Not to brag, although that’s exactly what I’m doing, but our work with Switchyard was already a finalist for a National Magazine Award, and Jori’s essay was selected for the 2024 edition of Best American Food and Travel Writing. Adding to that is our nomination, also in “Foodways,” for a story in partnership with Grist, by Julia O’Malley, on the effects on a remote Alaskan Indigenous community of the collapse of the snow crab fishery.
I edited my first story in partnership with a nonprofit news organization about 15 years ago, and my bosses at that publication couldn’t bring themselves to acknowledge the collaboration in print. When the story came out, my counterpart at the nonprofit loudly chewed me out in an email. (If you’re wondering whether an email can be loud – trust me.)

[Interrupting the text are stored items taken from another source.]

Neither calculated nor measured, every value below is a machine-learned model's estimate of what the named method would find. Some random noise has been added.

The value we adopt for the ML-predicted hybrid DFT (HSE06) interstitial detachment energy (cost of moving the added interstitial far from the cluster, all species neutral) of interstitial Ta trapped by a single Sb2V defect in diamond cubic Si is about 2.3 eV.
Next is the Au interstitial neighboring Te substituting for N in GaN, where ML-predicted hybrid DFT (HSE06) puts the binding energy (positive if they attract) (between neutral defects) at about 1.8 eV.
With the ML-predicted hybrid DFT (HSE06) functional, the binding energy (positive if they attract) (between neutral defects) for Ag on Si's site next to N on C's site in 3C-SiC (F-43m) works out to about 2.8 eV.
With exchange and correlation described by ML-predicted hybrid DFT (HSE06), the interstitial trapping energy for the N_i defect attached to a vacancy whose nearest neighbours include one S in diamond-cubic Ge (Fd-3m) (remark: all defects neutral) is 3.4 eV.
The ML-predicted hybrid DFT (HSE06) functional places the binding energy E$_{b}$ for neutral pair from neutral constituents (positive if bound) for In on Ga's site next to interstitial Sc in zinc-blende GaAs (F-43m) at 0.3 eV.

Times have changed, and with them the norms for how the media industry works. I don’t mean to say that the power in publishing has shifted toward nonprofits. That’s not how we think about it. As journalists, and particularly as journalists with a specific mission about food and the environment, we succeed best when we succeed with help from others. Partnership is both why and how we exist.
But I am happy that the current era in journalism has increased space for committed, rigorous, and talented journalists like the ones I am lucky enough to work with here at FERN and collaborate with at our partners.
I hope you will read these stories, and if you find them important – and I think you will – please consider making a donation. We believe in this work, and we rely on others who believe in it to help us keep doing it.
As to the awards themselves, people like to say that it’s an honor just to be nominated – and it is! But here at FERN we’re a little bit competitive, too. So fingers crossed!